Help with cuSparse: why is this code not working?

I am trying to use cusparseDgtsv to solve a tridiagonal system of equations. I wrote a test code using this function and everything worked well. However, now I am trying to use this function in a larger code. Below is the subroutine that uses the function:

! subroutine cutridiag
! Solves tridiagonal matrix using cuSPARSE library
subroutine cutridiag(l, d, cons, r, x, n, n_eqn)
! l is lower diagonal
! d is diagonal
! cons is upper diagonal
! r is right hand side
! x is temporary variable used to send back output array to a different
! subroutine
! n is the number of elements in the arrays
! n_eqn is the number of equations. this is a 2-D Euler equation CFD code.
! so all 4 arrays are sent at once.
type(cusparseHandle) :: handle
integer :: cusparseCreate_status
integer :: istat
integer :: i, j, m
integer, intent(in) :: n
integer, intent(in) :: n_eqn
real(dp), dimension(n), intent(in) :: l, d, cons
real(dp), dimension(n,n_eqn), intent(inout) :: r
real(dp), dimension(n,n_eqn), intent(inout) :: x
real(dp), device, dimension(n) :: l_d, d_d, cons_d
real(dp), device, dimension(n,1) :: r_d, x_d
real(dp), dimension(n) :: temp

cusparseCreate_status = cusparseCreate(handle)

l_d = l
d_d = d
cons_d = cons
temp(:) = r(:,1)

do m = 1,n_eqn
   r_d(:,1) = r(:,m)
   istat = cusparseDgtsv(handle, n, 1, l_d, d_d, cons_d, r_d, n)
   x(:,m) = r_d(:,1)
end do

end subroutine cutridiag

The input that the subroutine receives looks like this:
do k = 1,n_eqn
r(0,k) = (1.d0/18.d0)*un(-1,k)+(19.d0/18.d0)*un(0,k)+(10.d0/18.d0)*un(1,k)-(1.d0/2.d0)*ulnew_weno(-1,k)
r(NS,k) = (1.d0/18.d0)*un(NS-1,k)+(19.d0/18.d0)*un(NS,k)+(10.d0/18.d0)*un(NS+1,k)-(1.d0/6.d0)*ulnew_weno(NS+1,k)

   do i=1,NS-1
      r(i,k) = (1.d0/18.d0)*un(i-1,k)+(19.d0/18.d0)*un(i,k)+(10.d0/18.d0)*un(i+1,k)
   end do
end do

do i = 0, NS
   a (i) = 1.d0/2.d0
   b (i) = 1.d0
   c1(i) = 1.d0/6.d0
end do
a (0)  = 0.d0
c1(NS) = 0.d0
total  = NS+1

call cutridiag(a, b, c1, r, temp, total, n_eqn)

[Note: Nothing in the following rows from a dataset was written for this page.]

Computed values

Compound, Case, Theory, Remark, Result
Se on Sn's site in free-standing monolayer SnSe (puckered), -, rev-vdW-DF2, "a shallow level, mostly set by the cell's size; depends on the cell's size; the same atoms are lower as another defect; one charge is never the lowest in HSE06 (negative U); an unsure charge correction; such values missed their lab check", (2-/-) CTL above the VBM 0.51 eV; (2-/-) CTL below the CBM 0.50 eV; vacuum-referenced (-1/-2) charge transition level -4.02 eV
aqueous-phase scission of the silicon–carbon bond in Si(NH2)3-CH2SiH3 (a molecular model for SiCN) by HF, "3 additional explicit H₂O, etchant at 1 mol L⁻¹, associative reaction path", r2SCAN-D4/SMD//B3LYP-D4, "this method missed its lab check; the change with temperature is unreliable; probably overstates the barrier, as another protonated group would leave first", log10 of the pseudo-first-order Eyring rate constant per bond in s⁻¹ at 80 °C and 1 mol/L etchant -5.1
substitutional Ti at the Mo site 1.1 Å below the Si-terminated (112) surface of tetragonal MoSi2, -, rev-vdW-DF2, this method missed its lab check on pure metals, "substitution energy E_sub (Ti on the Mo site, elemental solid reference states) -0.07 eV; segregation energy E_seg with respect to the same type of site at a depth of 5.0 Å (negative if this site is favoured) -0.43 eV"
Ge DB backed by three O atoms near the Ge(001)/GeO2 interface, "3.7 Å into the amorphous GeO2 from interface 2, total charge 0, reaction: Ge• + HCl → Ge-Cl + H", HISS, "one path at one site in one model; the released atom ends up bonded, not free; an end point may not be fully relaxed; not checked against measurements", E(separated products) − E(separated reactants) 0.95 eV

I have tested this code with a normal serial TDMA and it works fine. I wanted speedup from a GPU so I thought to use a function from the cuSparse library. If whoever reads this would be so kind, please let me know if there is anything outwardly wrong with my code. I really appreciate it! Any other information that may be needed, just let me know.